Steinbeck likens the United States as one large garbage dump which functions on the principle of ‘planned obsolescence’ and questions whether this wastefulness is sustainable: ‘American cities are like badger holes, ringed with trash- all of them- surrounded by piles of wrecked and rusting automobiles, and almost smothered with rubbish… I do wonder whether there will come a time when we can no longer afford our wastefulness- chemical wastes in the rivers, metal wastes everywhere, and atomic wastes buried deep in the earth or sunk in the sea.’

After talking to a farm owner about Khrushchev’s UN shoe thumping incident and the great uncertainty of the times, Steinbeck expresses the fear that ‘parasitic man’ has had insufficient time to understand the terrible power of the atomic bomb: ‘Humans had perhaps a million years to get used to fire as a thing and as an idea…and now a force was in hand how much more strong, and we hadn’t had time to develop the means to think’ in these ‘exploding times.’

In North Dakota he realizes that the Russians have become a punching bag for American’s daily grips. A storekeeper says to him, ‘Those Russians got quite a load to carry. Man has a fight with his wife, he belts the Russians.’ Steinbeck asks him the pertinent question, ‘Anybody know any Russians around here?’
‘Course not. That’s why they’re valuable. Nobody can find fault with you if you take out after the Russians.’

The most harrowing accounts in the travelogue takes place in New Orleans in late 1960. A young Afro-American girl emerges from a recently desegregated elementary school and is meet by the vicious jeers of the Cheerleaders, a group of racist middle-aged white women. Steinbeck is shocked and sickened by the abuse: ‘On television the sound track was made to blur or had crowd noises cut in to cover. But now I heard the words, bestial and filthy and degenerate…Theirs was the demented cruelty of egocentric children, and somehow this made their insensate beastliness much more heartbreaking. These were not mothers, not even women. They were crazy actors playing to a crazy audience.’

Steinbeck remarks near the end of his book that ‘it would be pleasant to be able to say of his travels with Charley, ‘I went out to find the truth about my country and I found it.’ Instead he has found a ‘barrel of worms.’ He comments that he is fooling himself if he thinks he has anything ‘important or even instructive’ to say about America. As the more he inspects the American image ‘the less sure he became of what it is.’ He has seen so little of the whole that his answer to the question ‘What are Americans like today? is problematic and can only be answered in fragments. These are shrewd, qualifying metaphysical statements directly addressed at the reader to discover their own reality.  

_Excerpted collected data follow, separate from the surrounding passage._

At the ML-DFT (r2SCAN) level, glaserite-type K3NaMo2O8 (P-3m1) shows an electron effective mass of 6.2 m0.
At the ML-r2SCAN+rVV10 level, orthorhombic SrCaAuAs (Pbam) shows an electron effective mass of 0.224 m0.
At the ML-r2SCAN+rVV10 level, monoclinic Ge9H9IO3 (P2_1) shows an electron effective mass of 1.26 m0.
According to ML-DFT (r2SCAN), orthorhombic Ca2BiVO6 (Cmc2_1) has an electron effective mass of 3.9 m0.
According to ML-r2SCAN+rVV10, rhombohedral MgIn2Cl6 (R3) has an electron effective mass of 1.00 m0.
According to ML-r2SCAN+rVV10, tetragonal Cs2K2LiI2Cl3 (P4/n) has an electron effective mass of 0.42 m0.
At the ML-r2SCAN+U level, FeLaO4Br (C2/c) shows an electron effective mass of 5.6 m0.
According to ML-r2SCAN+rVV10, tetragonal Fr2AuBr7 (I4/mmm) has an electron effective mass of 0.40 m0.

Estimates from a network trained on simulations (not simulated directly).

We ran ML-r2SCAN+rVV10 on MoSnSe4 [P-6m2] and found that its electron effective mass me* along the c direction is 0.79 m_0.
When PbRuO4 [I41/a] is calculated with ML-DFT (r2SCAN), the electron effective mass me* along the c direction is 3.8 m_0.
When TaCd2LaRa2O8 [P4/mmm] is calculated with ML-DFT (r2SCAN), the electron effective mass me* along the c direction is 0.77 m_0.
We ran ML-DFT (r2SCAN) on K3LiP2O6Br2 [P-3m1] and found that its electron effective mass me* along the c direction is 0.50 m_0.
We ran ML-r2SCAN+rVV10 on YCsS2 [R-3m] and found that its electron effective mass me* along the c direction is 0.51 m_0.
We ran ML-r2SCAN+U on LiFeGeO4 [Imma] and found that its electron effective mass me* along the c direction is 6.4 m_0.
We ran ML-DFT (r2SCAN) on TiAs4O12 [C2/c] and found that its electron effective mass me* along the c direction is 1.30 m_0.
When CoSc7I12 [R-3] is calculated with ML-r2SCAN+rVV10, the electron effective mass me* along the c direction is 4.5 m_0.
We ran ML-r2SCAN+rVV10 on Ga3SeCl7 [P3m1] and found that its electron effective mass me* along the c direction is 0.71 m_0.
When Au4KCsGe2 [I-4m2] is calculated with ML-r2SCAN+rVV10, the electron effective mass me* along the c direction is 0.92 m_0.
When TiLiRbCs6Br11 [P312] is calculated with ML-r2SCAN+rVV10, the electron effective mass me* along the c direction is 10.9 m_0.
When CdSrGeSe4 [Ama2] is calculated with ML-r2SCAN+rVV10, the electron effective mass me* along the c direction is 0.35 m_0.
{"compound": "amorphous Sr₀.₄₃Y₀.₄Si₀.₁₅Ti₀.₀₂O₁.₃₇", "method": "ML-HSE", "remark": "a learned potential made the glass", "estimated gap with tail states [eV]": 4.7}
{"compound": "Rb₃Na₃TeSe₅", "space_group": "Pnma", "method": "ML-r²SCAN+rVV10", "hole mass [m_e]": 3.0}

{"formula": "PdSb contact to N-terminated diamond (001)", "xc": "ML-r²SCAN with HSE06 band edges", "remark": "this method failed a lab check", "Schottky barrier to the conduction band [eV]": 3.25}
{"formula": "YPd3 contact to Si (111), with segregated Sc", "xc": "ML-r²SCAN with HSE06 band edges", "remark": "this method failed a lab check", "Schottky barrier to the conduction band [eV]": 0.51}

SmTa₂₆AsC₂₆ (space group P3̄m1) was studied in ML-DFT-r2SCAN (remark: 4f levels left out), where its estimated band gap equals 0.00 eV.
tetragonal Y2IrPtC (space group P4/mmm) by ML-DFT (r2SCAN) → free-carrier plasma frequency 5.2 eV
CrPd14Al (space group P4/mmm) by ML-DFT (r2SCAN) → free-carrier plasma frequency 4.3 eV
La9Sn2PbN3 (space group Cm) by ML-r2SCAN+rVV10 → free-carrier plasma frequency 1.7 eV
cubic Co21Zn2C6 (space group Fm-3m) by ML-DFT (r2SCAN) → free-carrier plasma frequency 2.3 eV
hexagonal lanthanum trialuminide (space group P63/mmc) by ML-r2SCAN, from the Fermi surface → directionally averaged Drude plasma energy 3.6 eV
monoclinic Nb2AlIn3Pd15 (space group Cm) by ML-DFT (r2SCAN) → free-carrier plasma frequency 2.7 eV
orthorhombic Ir2ZnSi (space group Cmcm) by ML-DFT (r2SCAN) → free-carrier plasma frequency 5.4 eV
orthorhombic Ge2Bi2MoPd2Au4 (space group I212121) by ML-DFT (r2SCAN) → free-carrier plasma frequency 3.1 eV
Nd4TeSe2S (space group P2/m) by ML-DFT (r2SCAN) → free-carrier plasma frequency 3.4 eV
LaSi (space group Pnma) by ML-DFT (r2SCAN) → free-carrier plasma frequency 2.8 eV
orthorhombic Ni5AlP2 (space group Immm) by ML-DFT (r2SCAN) → free-carrier plasma frequency 4.1 eV
monoclinic NbTe6PtAu (space group C2/m) by ML-r2SCAN+rVV10 → free-carrier plasma frequency 1.8 eV
LaPtAu (space group Pmma) by ML-r2SCAN+rVV10 → free-carrier plasma frequency 3.5 eV
Ba2ZnGaCu7C3 (space group C2/c) by ML-DFT (r2SCAN) → free-carrier plasma frequency 3.0 eV
rhombohedral HfTh4VIrPt (space group R-3m) by ML-DFT (r2SCAN) → free-carrier plasma frequency 3.0 eV
hexagonal CaAu3Ga2 (space group P63/mmc) by ML-DFT (r2SCAN) → free-carrier plasma frequency 5.9 eV
tetragonal ZnNi2AgN (space group P4/mmm) by ML-DFT (r2SCAN) → free-carrier plasma frequency 3.3 eV
tetragonal Sr2PdPt4Ga3 (space group P-4m2) by ML-DFT (r2SCAN) → free-carrier plasma frequency 3.8 eV
Mg3Mn5Co2Cu6 (space group Fm-3m) by ML-DFT (r2SCAN) → free-carrier plasma frequency 3.6 eV
trigonal C29H4 (space group P-3m1) by ML-r2SCAN, from the Fermi surface → directionally averaged Drude plasma energy 3.3 eV
CoNi2Zn (space group P-6m2) by ML-DFT (r2SCAN) → free-carrier plasma frequency 6.2 eV
tetragonal Gd5Pd2Sb (space group I4/mcm) by ML-DFT (r2SCAN) → free-carrier plasma frequency 2.0 eV
orthorhombic Rb6Au2Se (space group Immm) by ML-r2SCAN+rVV10 → free-carrier plasma frequency 1.6 eV
hexagonal CaPtSb (space group P-6m2) by ML-DFT (r2SCAN) → free-carrier plasma frequency 5.1 eV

A fitted model's guesses (not calculations)

Q: What does ML-HSE06 give for a (3-1-21)-oriented Nb6Y6Ca2HO20 surface in R-3 (from the bulk band edges)?
A: The E_vac − E_VBM is 3.57 eV.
| formula | symmetry | functional | cell volume per atom [Å3/atom] |
|---|---|---|---|
| Ge4TeS3 | R-3m | ML-r2SCAN+rVV10 | 22.0 |
| K₂MgGe | Cmcm | ML-r2SCAN+rVV10 | 33.6 |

Steinbeck’s observational skills are exceptional. Even the  mundane  shaped by the mind of Steinbeck is sculpted into delicate shades of feeling . His meditations on America as an armpit of rot and ugliness are particularly inspiring fifty years on. I wonder what the great man would make of America today- childhood obesity, Hummers, the Tea Party, climate change denial, WallMart, Birthers. Yeah, I concur with Charley- Americans, humans are nuts!